The Air Force’s next budget submission should include funds to begin to procure up to 100 new bombers over the next several decades, says a think-tank report.
The new breed of bomber — regardless if it is manned or unmanned — should have broadband stealth, on-board surveillance, up to 20,000 pounds payload and be able to fly 5,000 nautical miles between aerial refuelings, says “Sustaining America’s Strategic Advantage in Long-Range Strike,” a report issued by the Center for Strategic and Budgetary Assessments.
The United States had a bomber in production or development from 1917 until the last delivery of the B-2 in 1997. There have been only modifications to current aircraft since then. “Our strategic advantage is about to go away,” said Mark A. Gunzinger, a senior fellow at the research institute and author of the report.

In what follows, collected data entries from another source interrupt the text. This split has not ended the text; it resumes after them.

Relaxed point defects in KAlAs4 (Pnma)

Each is one defect in a periodic cell, named by the atoms that it adds and removes. Nearby atoms may have rearranged, and its site needn't be the most stable one. Unless it was free, the lattice is the bulk crystal's, which may come from another functional.

As in place of one K atom (Al12As49K11, charge -1, atomic moments summing to 0.5 μB), loosely relaxed in r2SCAN:
72
Lattice="9.8059 0 0 0 11.351 0 0 0 16.7773" pbc="T T T"
As 9.401 8.511 0.726
As 9.318 0.913 0.806
As 9.349 4.667 0.822
K 6.539 6.45 1.079
K 6.511 10.504 1.104
As 3.116 2.823 1.765
As 3.066 6.61 1.786
As 3.079 10.409 1.755
Al 1.591 0.962 2.219
Al 1.615 4.686 2.216
Al 1.606 8.508 2.208
As 7.701 2.68 2.71
As 5.909 1.122 3.705
As 5.696 4.745 3.736
As 5.601 8.458 3.737
As 4.122 2.872 4.01
As 4.087 10.376 3.989
As 3.92 6.641 4.096
As 9.103 6.644 4.293
As 9.045 10.452 4.277
As 0.955 0.876 4.629
As 9.227 2.848 4.572
As 0.984 4.817 4.613
As 0.908 8.543 4.577
Al 6.552 8.514 6.025
Al 6.62 0.975 6.077
Al 6.583 4.739 6.055
As 8.054 6.639 6.519
As 8.044 10.4 6.52
As 8.053 2.862 6.701
K 1.735 6.655 7.25
K 1.82 2.847 7.274
K 1.748 10.387 7.261
As 4.596 0.946 7.551
As 4.601 4.749 7.583
As 4.595 8.512 7.585
As 5.196 2.832 9.096
As 5.216 6.628 9.123
As 5.211 10.413 9.094
K 8.05 8.511 9.492
K 8.038 0.942 9.554
K 8.032 4.745 9.561
As 1.717 0.934 10.17
As 1.721 4.72 10.177
As 1.729 8.504 10.156
Al 3.207 2.826 10.613
Al 3.21 6.616 10.614
Al 3.215 10.397 10.606
As 8.946 2.835 12.207
As 8.96 6.626 12.18
As 8.948 10.39 12.155
As 0.761 0.918 12.443
As 0.779 8.5 12.434
As 0.771 4.708 12.455
As 5.679 0.905 12.644
As 5.665 4.709 12.634
As 5.665 8.482 12.668
As 4.054 2.822 12.93
As 4.036 6.609 12.943
As 4.042 10.397 12.936
Al 8.108 6.601 14.512
Al 8.132 10.381 14.504
Al 8.081 2.818 14.554
As 6.611 0.912 14.912
As 6.596 4.713 14.9
As 6.62 8.497 14.934
K 3.154 0.949 15.617
K 3.146 4.683 15.627
K 3.091 8.481 15.583
As 0.318 10.331 15.972
As 0.219 2.802 16.104
As 0.25 6.58 16.059

As in place of one Al atom (Al11As49K12, charge +2), relaxed in r2SCAN:
72
Lattice="9.8059 0 0 0 11.351 0 0 0 16.7773" pbc="T T T"
As 9.522 0.946 0.689
As 9.464 4.736 0.758
As 9.467 8.509 0.756
K 6.645 2.849 1.123
K 6.631 6.618 1.11
K 6.648 10.385 1.124
As 3.183 6.621 1.792
As 3.13 2.844 1.883
As 3.134 10.393 1.888
As 1.662 0.942 2.271
Al 1.614 4.785 2.275
Al 1.614 8.453 2.276
As 5.733 0.937 3.79
As 5.702 4.708 3.782
As 5.703 8.518 3.779
As 4.095 6.632 4.082
As 4.114 2.825 4.16
As 8.981 2.9 4.245
As 4.116 10.434 4.164
As 8.972 10.365 4.246
As 9.006 6.63 4.312
As 0.749 0.939 4.561
As 0.831 4.734 4.607
As 0.827 8.495 4.607
Al 6.582 0.946 6.124
Al 6.566 4.722 6.123
Al 6.564 8.519 6.123
As 8.089 2.833 6.526
As 8.081 10.41 6.532
As 8.031 6.621 6.557
K 1.753 2.854 7.308
K 1.722 6.617 7.308
K 1.752 10.384 7.305
As 4.592 0.947 7.614
As 4.58 4.722 7.615
As 4.577 8.521 7.615
As 5.231 2.834 9.129
As 5.231 6.619 9.116
As 5.231 10.404 9.128
K 8.073 0.946 9.57
K 8.071 4.732 9.561
K 8.072 8.512 9.558
As 1.754 0.943 10.21
As 1.756 4.726 10.225
As 1.758 8.511 10.225
Al 3.243 2.834 10.648
Al 3.249 6.62 10.641
Al 3.244 10.407 10.648
As 8.995 2.836 12.199
As 8.978 6.624 12.188
As 8.997 10.41 12.198
As 0.814 0.929 12.482
As 0.798 4.719 12.49
As 0.799 8.49 12.49
As 5.709 0.934 12.71
As 5.725 4.708 12.689
As 5.725 8.51 12.688
As 4.092 2.845 12.972
As 4.114 6.627 12.958
As 4.092 10.41 12.971
Al 8.128 2.832 14.508
Al 8.127 6.621 14.508
Al 8.13 10.41 14.506
As 6.658 0.944 14.995
As 6.655 4.723 14.973
As 6.655 8.516 14.972
K 3.199 0.951 15.549
K 3.167 4.757 15.538
K 3.17 8.494 15.54
As 0.36 2.857 16.017
As 0.318 6.622 16.015
As 0.362 10.387 16.014

As in place of one Al atom (Al11As49K12, charge -2), relaxed in r2SCAN:
72
Lattice="9.8059 0 0 0 11.351 0 0 0 16.7773" pbc="T T T"
As 9.525 0.929 0.488
As 9.541 4.695 0.731
As 9.62 8.487 0.664
K 6.588 2.865 1.18
K 6.765 6.629 1.217
K 6.809 10.393 1.22
As 3.23 6.557 1.845
As 3.269 10.381 1.795
As 3.111 2.683 1.943
Al 1.74 8.455 2.248
Al 1.738 4.64 2.265
As 1.021 11.143 2.262
As 5.831 0.965 3.831
As 5.844 4.772 3.841
As 5.793 8.542 3.839
As 4.167 2.859 4.091
As 4.182 6.641 4.116
As 4.183 10.474 4.141
As 8.931 2.949 4.266
As 0.767 0.929 4.386
As 9.001 6.624 4.368
As 8.925 10.363 4.414
As 0.799 4.734 4.568
As 0.831 8.535 4.565
Al 6.602 0.951 6.173
Al 6.605 4.753 6.18
Al 6.576 8.54 6.195
As 8.111 2.85 6.584
As 8.073 6.642 6.662
As 8.061 10.413 6.719
K 1.809 2.83 7.138
K 1.741 6.627 7.194
K 1.736 10.429 7.188
As 4.587 0.943 7.636
As 4.543 8.539 7.62
As 4.584 4.739 7.667
As 5.215 2.873 9.213
As 5.191 6.609 9.192
As 5.18 10.406 9.16
K 8.018 0.961 9.53
K 8.051 4.74 9.509
K 8.018 8.496 9.544
As 1.707 0.946 10.184
As 1.71 4.722 10.155
As 1.722 8.516 10.187
Al 3.187 6.607 10.649
Al 3.197 2.844 10.657
Al 3.193 10.414 10.663
As 8.892 2.853 12.135
As 8.886 10.394 12.121
As 8.916 6.616 12.163
As 0.695 0.929 12.431
As 0.734 4.704 12.427
As 0.719 8.514 12.435
As 5.633 0.948 12.687
As 5.591 4.709 12.737
As 5.617 8.482 12.723
As 3.978 2.806 13.011
As 3.969 6.624 13.005
As 4.019 10.425 13.008
Al 8.124 2.854 14.489
Al 8.121 6.587 14.506
Al 8.1 10.375 14.468
As 6.668 0.937 14.965
As 6.64 4.717 14.993
As 6.634 8.485 14.972
K 3.242 4.699 15.73
K 3.151 8.474 15.651
K 3.156 0.962 15.773
As 0.371 10.34 15.842
As 0.379 2.936 15.88
As 0.333 6.536 15.954

As in place of one Al atom (Al11As49K12, charge +1, atomic moments summing to 0.5 μB), relaxed in r2SCAN:
72
Lattice="9.8059 0 0 0 11.351 0 0 0 16.7773" pbc="T T T"
As 9.251 0.947 0.569
As 9.484 4.72 0.758
As 9.488 8.526 0.756
K 6.584 2.866 1.123
K 6.657 6.62 1.123
K 6.586 10.372 1.119
As 3.187 6.623 1.801
As 3.158 2.836 1.928
As 3.167 10.4 1.931
As 1.615 0.937 2.221
Al 1.647 4.764 2.279
Al 1.645 8.476 2.279
As 5.756 0.939 3.8
As 5.756 4.73 3.801
As 5.764 8.5 3.8
As 4.132 6.633 4.085
As 4.152 2.847 4.177
As 4.161 10.413 4.182
As 9.003 2.885 4.268
As 9.01 6.626 4.346
As 9 10.385 4.266
As 0.806 0.941 4.565
As 0.842 4.733 4.607
As 0.832 8.497 4.604
Al 6.594 0.946 6.13
Al 6.593 4.737 6.142
Al 6.595 8.505 6.144
As 8.092 2.832 6.547
As 8.091 10.412 6.549
As 8.074 6.62 6.614
K 1.759 2.85 7.281
K 1.741 6.62 7.281
K 1.76 10.389 7.275
As 4.6 0.948 7.623
As 4.592 4.727 7.62
As 4.591 8.515 7.619
As 5.234 2.836 9.14
As 5.229 6.618 9.132
As 5.231 10.403 9.138
K 8.072 0.946 9.548
K 8.073 4.731 9.553
K 8.071 8.513 9.555
As 1.754 0.943 10.203
As 1.753 4.725 10.205
As 1.753 8.509 10.206
Al 3.24 2.835 10.645
Al 3.239 6.618 10.64
Al 3.239 10.404 10.645
As 8.98 2.839 12.173
As 8.975 6.624 12.186
As 8.98 10.408 12.173
As 0.795 0.929 12.469
As 0.792 4.713 12.469
As 0.792 8.497 12.471
As 5.69 0.932 12.677
As 5.702 4.713 12.689
As 5.703 8.502 12.687
As 4.077 2.842 12.971
As 4.084 6.626 12.964
As 4.077 10.408 12.97
Al 8.127 2.841 14.493
Al 8.13 6.62 14.511
Al 8.128 10.401 14.491
As 6.667 0.943 14.97
As 6.647 4.726 14.962
As 6.649 8.512 14.961
K 3.195 0.948 15.592
K 3.151 4.743 15.568
K 3.153 8.505 15.57
As 0.323 2.835 16.001
As 0.315 6.621 16.023
As 0.326 10.408 15.998

As in place of one Al atom (Al11As49K12, charge -1, atomic moments summing to 0.5 μB), relaxed in r2SCAN:
72
Lattice="9.8059 0 0 0 11.351 0 0 0 16.7773" pbc="T T T"
As 9.493 0.949 0.479
As 9.557 4.699 0.728
As 9.615 8.495 0.667
K 6.575 2.869 1.175
K 6.763 6.633 1.207
K 6.8 10.393 1.216
As 3.227 10.397 1.83
As 3.118 2.682 1.949
As 3.237 6.567 1.851
Al 1.751 4.643 2.259
Al 1.729 8.447 2.259
As 0.959 11.187 2.261
As 5.807 0.963 3.831
As 5.855 4.772 3.827
As 5.754 8.556 3.834
As 4.173 2.872 4.094
As 4.185 6.627 4.118
As 4.146 10.49 4.139
As 8.949 2.921 4.237
As 8.991 6.63 4.347
As 0.768 0.937 4.411
As 8.924 10.36 4.434
As 0.794 4.733 4.551
As 0.82 8.515 4.577
Al 6.601 0.951 6.171
Al 6.62 4.747 6.162
Al 6.569 8.539 6.191
As 8.124 2.837 6.556
As 8.072 6.649 6.638
As 8.047 10.409 6.731
K 1.81 2.845 7.146
K 1.737 6.616 7.205
K 1.73 10.418 7.202
As 4.587 0.949 7.646
As 4.599 4.735 7.645
As 4.549 8.524 7.647
As 5.208 2.852 9.184
As 5.194 6.617 9.177
As 5.185 10.405 9.174
K 8.031 0.962 9.532
K 8.054 4.736 9.503
K 8.029 8.499 9.543
As 1.714 0.945 10.191
As 1.714 4.719 10.168
As 1.725 8.508 10.196
Al 3.198 2.839 10.66
Al 3.191 6.605 10.655
Al 3.192 10.408 10.67
As 8.902 2.848 12.14
As 8.895 10.397 12.122
As 8.912 6.614 12.158
As 0.706 0.927 12.438
As 0.734 4.707 12.434
As 0.717 8.502 12.442
As 5.637 0.935 12.7
As 5.621 4.707 12.726
As 5.628 8.486 12.719
As 4.001 2.822 13.011
As 3.995 6.614 13.003
As 4.018 10.415 13.014
Al 8.132 2.846 14.492
Al 8.125 6.593 14.505
Al 8.092 10.374 14.459
As 6.66 0.938 14.966
As 6.64 4.714 14.98
As 6.633 8.486 14.972
K 3.247 4.703 15.737
K 3.16 8.473 15.653
K 3.172 0.965 15.766
As 0.358 10.351 15.841
As 0.396 2.926 15.889
As 0.343 6.548 15.947

One K vacancy (Al24As96K23, charge -1), relaxed in r2SCAN:
143
Lattice="9.8059 -11.351 0 9.8059 11.351 0 0 0 16.7773" pbc="T T T"
As 9.476 0.968 0.745
As 9.476 4.709 0.745
As 9.473 -10.406 0.758
As 9.474 -6.617 0.758
As 9.478 -2.817 0.75
As 9.478 8.495 0.752
K 6.635 -4.674 1.14
K 16.444 -0.998 1.14
K 6.609 -0.714 1.119
K 16.44 2.839 1.142
K 6.61 6.392 1.12
As 12.951 -4.731 1.826
As 3.147 -0.94 1.826
As 12.966 -0.946 1.81
As 3.144 2.839 1.81
As 12.971 2.841 1.808
As 12.966 6.627 1.81
Al 11.472 0.95 2.243
Al 11.472 4.731 2.242
Al 11.47 -6.632 2.265
Al 11.472 -2.835 2.257
Al 1.664 0.96 2.264
Al 11.473 8.516 2.257
As 5.757 -6.613 3.784
As 15.562 -2.862 3.774
As 5.758 -2.809 3.774
As 15.563 0.941 3.785
As 5.752 0.984 3.774
As 5.754 4.699 3.774
As 13.941 -4.75 4.091
As 4.138 -4.714 4.069
As 13.943 -0.961 4.07
As 4.136 -0.925 4.09
As 4.116 2.839 4.068
As 13.939 2.838 4.067
As 9.024 -8.513 4.307
As 9.023 -4.727 4.303
As 9.031 -0.936 4.305
As 9.032 2.839 4.31
As 9.032 6.613 4.305
As 9.025 10.404 4.304
As 10.643 -6.615 4.6
As 10.647 -2.832 4.595
As 0.839 0.947 4.601
As 10.666 0.95 4.592
As 10.666 4.732 4.591
As 10.649 8.514 4.595
Al 6.58 -6.616 6.12
Al 6.581 -2.827 6.112
Al 16.387 -2.848 6.112
Al 16.386 0.943 6.121
Al 6.575 0.961 6.11
Al 6.576 4.716 6.111
As 8.059 -8.512 6.575
As 8.061 -4.722 6.571
As 17.866 -0.952 6.572
As 8.061 -0.934 6.571
As 8.076 2.838 6.587
As 8.062 6.612 6.571
K 11.554 -8.511 7.23
K 11.548 -4.73 7.231
K 1.74 -0.945 7.232
K 11.537 -0.943 7.233
K 11.533 2.839 7.234
K 11.539 6.619 7.232
As 4.583 -2.835 7.616
As 14.389 -2.84 7.617
As 4.582 0.947 7.623
As 14.387 0.947 7.621
As 4.583 4.728 7.623
As 14.387 4.729 7.621
As 5.215 -4.726 9.139
As 15.019 -4.728 9.143
As 5.214 -0.945 9.143
As 15.021 -0.947 9.139
As 5.213 2.838 9.145
As 15.022 2.839 9.143
K 8.061 -6.617 9.525
K 8.062 -2.829 9.522
K 17.869 0.944 9.524
K 8.058 0.955 9.528
K 8.054 4.723 9.528
K 8.062 8.505 9.523
As 11.533 -6.619 10.193
As 11.537 -2.836 10.189
As 1.729 0.944 10.193
As 11.541 0.945 10.196
As 11.54 4.731 10.196
As 11.537 8.512 10.19
Al 13.023 -4.727 10.642
Al 3.218 -0.948 10.642
Al 13.026 -0.947 10.642
Al 3.214 2.839 10.637
Al 13.024 2.839 10.642
Al 13.026 6.623 10.643
As 8.946 -8.515 12.174
As 8.951 -4.729 12.176
As 18.756 -0.95 12.176
As 8.957 -0.949 12.167
As 8.943 2.836 12.186
As 8.957 6.62 12.17
As 10.573 -10.404 12.461
As 10.573 -6.622 12.462
As 10.578 -2.836 12.46
As 10.574 0.951 12.465
As 10.574 4.725 12.465
As 10.578 8.513 12.46
As 5.675 -2.833 12.692
As 15.48 -2.841 12.693
As 5.686 0.941 12.661
As 15.477 0.944 12.693
As 5.684 4.736 12.662
As 15.477 4.733 12.693
As 13.857 -4.737 12.974
As 13.853 -0.951 12.98
As 4.051 -0.941 12.974
As 4.062 2.836 12.959
As 13.854 2.836 12.978
As 13.853 6.624 12.981
Al 8.124 -8.515 14.515
Al 8.128 -4.721 14.517
Al 17.933 -0.956 14.517
Al 8.131 -0.934 14.507
Al 8.111 2.837 14.542
Al 8.131 6.609 14.51
As 6.627 0.945 14.93
As 6.627 4.729 14.93
As 6.64 -6.617 14.958
As 6.641 -2.83 14.959
As 16.446 -2.847 14.959
As 16.445 0.939 14.958
K 12.969 -2.851 15.637
K 3.162 -2.823 15.637
K 12.958 0.944 15.634
K 12.959 4.732 15.635
K 13.027 -6.65 15.672
K 3.22 0.976 15.672
As 10.116 -8.512 16.017
As 10.121 -4.727 16.02
As 10.133 -0.937 16.005
As 10.13 2.838 15.998
As 10.134 6.614 16.007
As 10.12 10.403 16.021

Pentagon officials, meanwhile, have stated that the Air Force should develop a family of long-range strike capabilities instead of pouring its money into a single new aircraft with a narrowly defined mission.
If that plan comes to fruition, the Air Force would still need a new bomber, say air-power advocates.

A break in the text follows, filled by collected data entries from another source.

Be -7.532 -7.453 -14.355
Ag -4.878 -4.946 -14.351
Be -2.331 -2.405 -14.353
O -0.848 -1.921 -13.868
O -1.332 -6.581 -13.663
O -5.853 -2.916 -13.735
O -8.771 -6.936 -13.462
O -6.36 -8.03 -13.388
O -3.75 -7.663 -13.41
O -8.306 -1.927 -13.258
O -3.264 -2.865 -13.078
Ag -2.632 -9.725 -12.686
Si -0.138 -7.154 -12.695
Si -9.8 -2.306 -12.711
Ag -7.492 -4.978 -12.58
Si -5.098 -7.482 -12.496
Ag -2.499 -4.955 -12.522
Si -4.792 -2.542 -12.543
Ag -7.51 -9.749 -12.395
O -0.441 -8.718 -12.321
O -9.857 -3.882 -12.333
O -4.855 -0.954 -12.187
O -5.327 -5.907 -12.129
O -0.115 -1.432 -11.391
O -0.203 -6.252 -11.33
O -5.079 -3.434 -11.216
O -4.921 -8.366 -11.143
Be -0.117 -9.691 -11.004
Be -9.92 -4.706 -10.944
Ag -2.351 -2.226 -10.888
Be -4.977 -5.006 -10.799
Ag -7.451 -2.501 -10.795
Be -5.055 -0.121 -10.764
Ag -2.6 -7.538 -10.745
O -8.672 -9.272 -10.465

“We are now in what I would personally call a bomber gap,” said Rebecca Grant, director of the Mitchell Institute for Airpower Studies, which hosted the discussion. The United States has a significant force of B-52s, B-1s and stealth B-2s that have seen action in Afghanistan and Iraq, but “it’s high time for a new and lasting solution,” Grant said during a discussion about long-range strike options at this week’s Air Force Association Air and Space conference.
Bombers provide key support to maintaining global stability, said Retired Air Force Lt. Gen. Robert J. Elder Jr., now a research professor at George Mason University. They don’t just hit targets. They achieve “peace through power,” building up allies and deterring enemies, he said.
But the B-52 and B-1 will become “logistically unsustainable” by 2040, Elder said. The Air Force needs a new bomber that is both stealthy and can perform standoff missions, he said.
The standoff capability probably can wait, Gunzinger said. Future wars will likely be fought in increasingly contested airspace, and the United States needs better penetrating capabilities, he said.
“In a non-permissive environment, let’s face it, we’re down to a handful of B-2s,” he said, adding that there is a significant capability gap that continues to grow in the nation’s long-range strike force. The Pentagon plans to spend $78 billion on new fighter programs from fiscal year 2011 to fiscal year 2015 compared to $9.2 billion on long-range strike.
The Defense Department has four options, Gunzinger writes in his report. The first is to keep upgrading current bombers and defer a new one until the 2020s. The second option is to move to an all-standoff strike force until the 2040s. Another option would be to take “one bite of the apple” and buy a penetrating bomber to replace the entire existing long-range strike force.
But the best option, Gunzinger said, is to field a new penetrating bomber first. Because current aircraft can perform standoff attack missions, the Pentagon should hold off on a new standoff strike platform until production of a penetrating bomber nears completion. To fill the gap, the Navy and Air Force should invest in a joint cruise missile that can be launched from short- and long-range platforms and carry conventional or nuclear warheads, Gunzinger said.
Elder added that he likes the idea of a hypersonic cruise missile.
Whatever the approach, it needs to leverage a mix of capabilities and not lean too much on one expensive platform, Gunzinger said.
The next few months will provide more insight into the Pentagon’s plans. The long-range strike dilemma could re-energize the aerospace engineering community, Gunzinger said.
His organization found that at any given point over the past 40 years the U.S. military has had between seven and 13 major systems in development.
“Today there are none,” he said. “Not a single program.”